*WHAT YOU NEED TO DO*. The lines to reproduce from the material below are those from the one containing "When KTiPSe5 (C2/m)" through the one containing "When Al2 Na3", both included; write them out exactly and add nothing.
◆ ◆ ◆ ◆ ◆ ◆ ◆
Calculated properties

When Au4 Sn6 Sr1 (No. 121) is calculated with r²SCAN, the DOS(EF) (with SOC) is 0.29 per eV per atom.
We ran r²SCAN with spin–orbit coupling on F2 O1 S1 (No. 14) and found that its r2SCAN band gap with spin-orbit coupling is 5.64 eV.
When B2 Mn5 P1 (No. 140) is calculated with r²SCAN, the logarithmic volume derivative of the magnetic moment is 0.91 and the inverse volume compressibility is 182 GPa.
We ran r²SCAN on Ca1 N8 Si6 (No. 44) and found that its Si 3p PDOS per atom integrated over occupied states is 1.3, its occupied Si 3p band center relative to the valence band maximum is -4.83 eV, its N 2p PDOS per atom integrated over occupied states is 4.6 and its occupied N 2p band center relative to the valence band maximum is -3.69 eV.
When KTiPSe5 (C2/m) is calculated with r²SCAN+rVV10 shifted to the HSE06 gap, the computed absorption onset relative to the band gap is 0.14 eV, the direct absorption edge (α = 10 μm⁻¹) is 2.05 eV and the η_max of an ideal 0.5 μm thick solar cell (direct transitions only) is 24.0 %.
When Al2 Na3 Sc1 Se6 (No. 12) is calculated with r²SCAN shifted to the HSE06 gap, the n∞ is 2.45, the ε_inf is 6.00, the real refractive index (589 nm) is 2.62, the optical anisotropy Δn in the long-wavelength limit is 0.164, the Δn at 589 nm is 0.244 and the direct absorption edge (α = 1 μm⁻¹) is 2.75 eV.
When TiPd5Ge (P4/mmm) is calculated with r²SCAN, the titanium 3d density of states at the Fermi energy per eV per titanium atom is 0.94, the palladium 4d density of states at the Fermi energy per eV per palladium atom is 0.12, the germanium 4s density of states at the Fermi energy per eV per germanium atom is 0.089 and the germanium 4p density of states at the Fermi energy per eV per germanium atom is 0.26.
When Cu2 Ga2 Pt1 (No. 12) is calculated with r²SCAN, the absorption cross section per unit volume of a small sphere in water from 400 to 700 nm is 16 μm²/μm³ and the absorption cross section per unit volume of a small sphere in water from 700 to 1350 nm is 4.5 μm²/μm³.
We ran r²SCAN+rVV10 on Cs2Rb3Cl5 (C2/m) and found that its heat of formation is -2.3 eV/atom.
When Cs3U2NpSe6 (C2/m) is calculated with r²SCAN+rVV10, the magnetisation μ0M is 0.29 T and the electron spin polarisation at εF is 100 %.
When H6 Rh3 Y1 (No. 155) is calculated with r²SCAN, the average QTAIM atomic volume of Y is 13.4 Å³, the average QTAIM atomic volume of Rh is 16.1 Å³ and the average QTAIM atomic volume of H is 3.8 Å³.
When Gd5CuBi3 (P63/mcm) is calculated with r²SCAN+rVV10, the density of states at the Fermi level is 0.36 per eV per atom.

DFT (r2SCAN) run on ordered Mg0.2Hg0.4Zn0.4Te in I-4m2, #119 (remark: without LO-TO splitting) finished: highest Γ-point phonon frequency = 281 cm^-1
PET-OMat-S (machine-learned potential) run on Pt2NiZn in Cmmm finished: frequency of the lowest Γ-point optical mode (negative values denote imaginary frequencies) = 37.89 cm^-1
PET-MAD-S 1.6+D3(BJ) (machine-learned potential) run on double perovskite strontium aluminum niobate finished: average volume per atom = 12 Å³/atom
DFT (r2SCAN) run on Y2SeS2 in C2/c finished: average volume per atom = 27 Å³/atom
TM run on IrCu in P4/nmm, #129, using the AgCu cell parameters (remark: doubtful: the cell isn't fully relaxed) finished: D(E) averaged from about 0.2 eV below to about 0.2 eV above EF = 0.743 states/eV per atom, avg. Fermi velocity vF = 3.132 10⁵ m/s
DFT (r2SCAN) run on NbPt2 in Immm, +3% uniaxial strain along [010] finished: average volume per atom = 16 Å³/atom; vs measured: unstrained NbPt2 (Immm): volume = 15.60 Å³/atom (diffraction)
DFT-PBEsol run on ordered AlP0.8As0.2 in I-4, #82 finished: elastic stiffness constant C13 = 63.94 GPa, elastic stiffness constant C33 = 123.7 GPa, elastic stiffness constant C44 = 57.48 GPa, VRH Poisson's ratio = 0.276, empirical Vickers hardness estimate = 6.674 GPa, longitudinal sound speed in the polycrystalline material = 7.353 km/s
hybrid DFT (HSE06) run on CuSnF6 in P-1 finished: lattice parameter a = 5.252 angstrom, unit-cell edge length b = 5.368 angstrom, unit cell dimension c = 5.449 angstrom, density = 4.272 g/cm3, mean NN distance = 1.935 angstrom, shortest Cu–X distance (X in the first shell) = 1.936 angstrom
DFT-PBEsol run on Mn3Fe in Pm-3m, #221 finished: D(E) averaged from about 0.4 eV below to about 0.4 eV above EF = 1.472 states/eV per atom
DFT-PBEsol run on Sn2GeSi9 in P3m1, +2.4% uniaxial strain along [0001], other dimensions held finished: frequency of the lowest Γ-point optical mode (negative values denote imaginary frequencies) = 38.67 cm^-1
DFT-PBEsol run on Sc4InAl in P-6m2 finished: in-plane ρ0 × λ (⊥ c) = 18.96 10⁻¹⁶ Ω m², product of resistivity and electron mean free path along the c direction = 8.536 10⁻¹⁶ Ω m², VRH Poisson's ratio = 0.246, longitudinal sound speed in the polycrystalline material = 5.681 km/s, transverse elastic wave velocity in the polycrystal = 3.296 km/s, Debye temperature from elastic constants = 391.6 K
revTPSS run on Cs2KH6N3 in Cm (remark: doubtful: it includes the strain energy of another functional's geometry) finished: E_mix (ref. CsH2N and KH2N, both Cm) = 3.140 meV atom⁻¹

Computed values

Formula; Case; Method; Remark; Result
missing O atom near the interface of amorphous SiO2 with amorphous InGaZnO4; 3.3 Å deep in the a-InGaZnO4 layer measured from interface 1, bonded to 1 Ga, 1 In and 2 Zn; DFT-HSE06; "one site in one model; one charge is only metastable; the glass itself may hold the carrier; includes a wider rearrangement of the stack; this method missed its lab check"; "Fermi level above the amorphous InGaZnO4 VBM at which charge states +1 and 0 have equal formation energy 2.67 eV; CTL (+1/0) depth below the a-InGaZnO4 CBM -0.04 eV; Fermi level above the amorphous SiO2 VBM at which charge states +1 and 0 have equal formation energy 3.03 eV; CTL (+1/0) depth below the a-SiO2 CBM 4.44 eV"
O vacancy with 2 added H atoms near the amorphous HfO2/amorphous InGaZnO4 interface; z = 6.3 Å into amorphous InGaZnO4, with z = 0 at interface 1; DFT-HSE06; "one site in one model; a metastable level; the passivant doesn't stay bonded at the defect; includes a wider rearrangement of the stack; this method missed its lab check"; Fermi level above the amorphous InGaZnO4 VBM at which charge states +3 and +2 have equal formation energy 1.28 eV
O-deficient site (V_O) with added N close to the a-Al2O3/a-InGaZnO4 interface; z = 2.4 Å into amorphous InGaZnO4, with z = 0 at interface 1; DFT-HSE06; "one site in one model; a metastable level; the glass itself may hold the carrier; includes a wider rearrangement of the stack; this method missed its lab check"; Fermi level above the amorphous InGaZnO4 VBM at which charge states +1 and 0 have equal formation energy 2.11 eV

Computed values

| formula | space group | method | result |
|---|---|---|---|
| CaNiAuSi$_2$ | I$\bar{4}$m2, #119 | r2SCAN | formation energy from the elements -0.5 eV atom⁻¹ |
| Sc6MgAg5 | Immm | r2SCAN | free-carrier plasma frequency 3.71 eV; Fermi-surface rms average of v$_F$ 3.89 ×10⁵ m/s; ρλ 14.6 ×10⁻¹⁶ Ω m²; ω$_p$,min 3.60 eV; max. plasma freq. 3.78 eV; ρλ along the most favorable axis 13.9 ×10⁻¹⁶ Ω m² |
| Ca4MgF10 | I4/m | r2SCAN | modulus of elasticity in shear 26.8 GPa; Young's modulus 73.4 GPa; lateral contraction ratio ν 0.37; mass density 3.26 g/cm3; inverse volume compressibility 93.9 GPa; universal anisotropy 5.8 |
| AuPClF$_3$ | Pnma, #62 | r2SCAN+rVV10 | bulk modulus 15 GPa |
| MgRhCuIn | Pmmm, #47 | r2SCAN | R(450 nm) 44 %; R(550 nm) 46 %; R(633 nm) 51 %; R(650 nm) 53 % |
| La$_3$Y$_{13}$ | Amm2, #38 | r2SCAN | magnetic moment per atom 0.0 Bohr magnetons per atom |
| La$_3$NiPt$_8$ | Cm, #8 | r2SCAN | La 5d PDOS per atom integrated over occupied states 2.2; normalized first moment of the occupied La 5d projected density of states about E$_F$ -3.33 eV; La 4f PDOS per atom integrated over occupied states 0.2; normalized first moment of the occupied La 4f projected density of states about E$_F$ -2.51 eV; Ni 3d PDOS per atom integrated over occupied states 8.8; normalized first moment of the occupied Ni 3d projected density of states about E$_F$ -1.63 eV |
| NaAcSn2Br8 | P2/m | r2SCAN+rVV10 | Ac 6d PDOS per atom integrated over occupied states 1.6; Ac 5f PDOS per atom integrated over occupied states 0.4; DOS-weighted average of E − E$_{VBM}$ over occupied Ac 5f states -2.00 eV; Sn 5s PDOS per atom integrated over occupied states 2.0; DOS-weighted average of E − E$_{VBM}$ over occupied Sn 5s states -4.92 eV; Sn 5p PDOS per atom integrated over occupied states 1.4 |
| Ba$_2$AgTaO$_6$ | Fm$\bar{3}$m, #225 | r2SCAN | energy offset ΔE to the next same-spin valence band 0.00 eV |
| HfCuAu | I4mm, #107 | r2SCAN | interband contribution to ε$_2$ at 0.5 eV 20; interband contribution to ε$_2$ at 0.75 eV 23; interband contribution to ε$_2$ at 1 eV 26; interband contribution to ε$_2$ at 1.25 eV 27; interband contribution to ε$_2$ at 1.5 eV 22; interband contribution to ε$_2$ at 2 eV 18 |
| Al$_2$VO(BO$_3$)$_2$ | R32, #155 | r2SCAN+U | band gap pressure coefficient -24.7 meV/GPa; calculated hydrostatic deformation potential of the gap (dE_g/dlnV) 2.94 eV; calculated slope of the minimum direct gap vs. ln(V/V$_0$) 2.93 eV; logarithmic volume derivative of the magnetic moment 0.06; inverse volume compressibility 119 GPa |
| monoclinic Sr2LaRuO6 | P2_1/c, #14 | r2SCAN | 44 component of the elastic stiffness tensor in Voigt notation 53.0 GPa; 55 component of the elastic stiffness tensor in Voigt notation 41.3 GPa; 66 component of the elastic stiffness tensor in Voigt notation 72.4 GPa; 15 component of the elastic stiffness tensor in Voigt notation -4.7 GPa; 25 component of the elastic stiffness tensor in Voigt notation 11.6 GPa; 35 component of the elastic stiffness tensor in Voigt notation -10.8 GPa |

- orthorhombic Cs$_{2}$BeHBr$_{3}$ (Pnma, orthorhombic): HSE06+D3 cell volume per atom 30.8 Å3/atom
- cubic Mo$_{4}$Fe$_{2}$C (Fd$\bar{3}$m, cubic): DFT (r2SCAN) cell volume per atom 13.0 Å3/atom
- tetragonal MgCuAs (P4/nmm, tetragonal): hybrid DFT (HSE06) cell volume per atom 16.6 Å3/atom [observed: volume 16.31 Å³/atom (diffraction)]
- triclinic FeCoP$_{3}$Se (P$\bar{1}$, triclinic): DFT (r2SCAN) cell volume per atom 13.8 Å3/atom
- Li7CuO5(O2)3 (Cm): DFT-PBE cell volume per atom 9.2 Å3/atom
- monoclinic Cs$_{3}$PO$_{4}$ (P2$_{1}$/m, monoclinic): DFT (r2SCAN) cell volume per atom 21.9 Å3/atom
- rhombohedral KMnAsO$_{4}$ (R$\bar{3}$, rhombohedral): DFT (r2SCAN) cell volume per atom 15.8 Å3/atom
- cubic ordered Zr$_{0.5}$Ti$_{0.5}$Cu (Fm$\bar{3}$m, cubic): DFT (r2SCAN) cell volume per atom 16.0 Å3/atom
- triclinic CoSi(OH)$_{6}$ (P1, triclinic): r2SCAN+rVV10 cell volume per atom 6.7 Å3/atom
- CaMnCl₄ (I4₁/a): r2SCAN+U cell volume per atom 24.4 Å3/atom
- triclinic Bi$_{2}$GeTeO$_{8}$ (P$\bar{1}$, triclinic): DFT-PBEsol cell volume per atom 12.2 Å3/atom
- hexagonal LiMo$_{3}$Se$_{3}$ (P6$_{3}$/m, hexagonal): DFT (r2SCAN) cell volume per atom 22.3 Å3/atom
- cubic Rh$_{2}$BeGe (Fm$\bar{3}$m, cubic): DFT (r2SCAN) cell volume per atom 12.2 Å3/atom
- monoclinic KBa$_{2}$NbO$_{5}$ (C2, monoclinic): DFT (r2SCAN) cell volume per atom 18.0 Å3/atom
- La5TiBi3 (P63/mcm): r2SCAN+rVV10 cell volume per atom 31.6 Å3/atom
- monoclinic NaMgAlO$_{3}$ (C2/m, monoclinic): DFT (r2SCAN) cell volume per atom 9.3 Å3/atom
- orthorhombic LiLaO$_{2}$ (Pnma, orthorhombic): DFT-PBE cell volume per atom 14.8 Å3/atom
- monoclinic SrLaVTcO$_{6}$ (Pc, monoclinic): DFT (r2SCAN) cell volume per atom 12.2 Å3/atom
- rhombohedral Li$_{3}$BO$_{3}$ (R3c, rhombohedral): DFT (r2SCAN) cell volume per atom 8.2 Å3/atom [observed: Li3BO3 (P21/c): volume 8.74 Å³/atom (diffraction)]
- Na4Li(SO4)2F (I-4): hybrid DFT (HSE06) cell volume per atom 12.7 Å3/atom
- SrCeN2 (R-3m): DFT-PBE cell volume per atom 17.4 Å3/atom [observed: volume 17.00 Å³/atom (diffraction)]
- hexagonal B$_{2}$O$_{3}$ (P$\bar{6}$2m, hexagonal): DFT-PBE cell volume per atom 28.4 Å3/atom [observed: B2O3 (P3121): volume 9.05 Å³/atom (diffraction)]
- tetragonal CeScAs (I4/mmm, tetragonal): DFT (r2SCAN) cell volume per atom 24.5 Å3/atom
- rhombohedral ZnNi$_{3}$O$_{6}$ (R3, rhombohedral): r2SCAN+U cell volume per atom 9.2 Å3/atom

Computed values

Mg4CuSi (space group I422, #97); PET-OMat-S (machine-learned potential); atomic volume 18.7 Å^3/atom
InGaSSe2 (space group Cc, #9), -1% biaxial strain in the (010) plane; DFT-PBEsol; atomic volume 25.1 Å^3/atom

Formula; Space group; System; Method; Remark; Result
MnPt3Cu; Cmcm; (001) surface, 7.7 Å film; HSE06 hybrid DFT; not the ground state; "electronic density of states near the Fermi level (within about 0.2 eV) 0.362 states/eV per atom; electron spin polarization in an energy window around E_F -4.14 %; largest atomic spin magnetic moment 4.531 μ_B"
CaPd4In2 (100); P4_2/mnm; 7.8 Å thick; TASK; doubtful; electronic density of states near the Fermi level (within about 0.2 eV) 0.422 states/eV per atom
Y2CuGe6 (010); Amm2; 8.0 Å thick; r2SCAN meta-GGA; -; electronic density of states near the Fermi level (within about 0.2 eV) 0.335 states/eV per atom
HfTi2Ga2; P4/mbm; -; rev-vdW-DF2; -; electronic density of states near the Fermi level (within about 0.2 eV) 1.008 states/eV per atom
VNi2Zn (110); P4/mmm; 5.4 Å thick; r2SCAN+rVV10; -; electronic density of states near the Fermi level (within about 0.2 eV) 0.782 states/eV per atom
NbCuAl (110); I4mm; 8.1 Å thick; r2SCAN meta-GGA; -; electronic density of states near the Fermi level (within about 0.2 eV) 0.519 states/eV per atom
CoSeS; P3m1; ultrathin sheet, thickness of 2 layers; rVV10; -; electronic density of states near the Fermi level (within about 0.2 eV) 0.752 states/eV per atom
Ni6SiS2 (100); I4mm; 3.5 Å thick; DFT (PBEsol); -; electronic density of states near the Fermi level (within about 0.2 eV) 1.118 states/eV per atom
◆ ◆ ◆ ◆ ◆ ◆ ◆
*RESULT*.
When KTiPSe5 (C2/m) is calculated with r²SCAN+rVV10 shifted to the HSE06 gap, the computed absorption onset relative to the band gap is 0.14 eV, the direct absorption edge (α = 10 μm⁻¹) is 2.05 eV and the η_max of an ideal 0.5 μm thick solar cell (direct transitions only) is 24.0 %.
When Al2 Na3 Sc1 Se6 (No. 12) is calculated with r²SCAN shifted to the HSE06 gap, the n∞ is 2.45, the ε_inf is 6.00, the real refractive index (589 nm) is 2.62, the optical anisotropy Δn in the long-wavelength limit is 0.164, the Δn at 589 nm is 0.244 and the direct absorption edge (α = 1 μm⁻¹) is 2.75 eV.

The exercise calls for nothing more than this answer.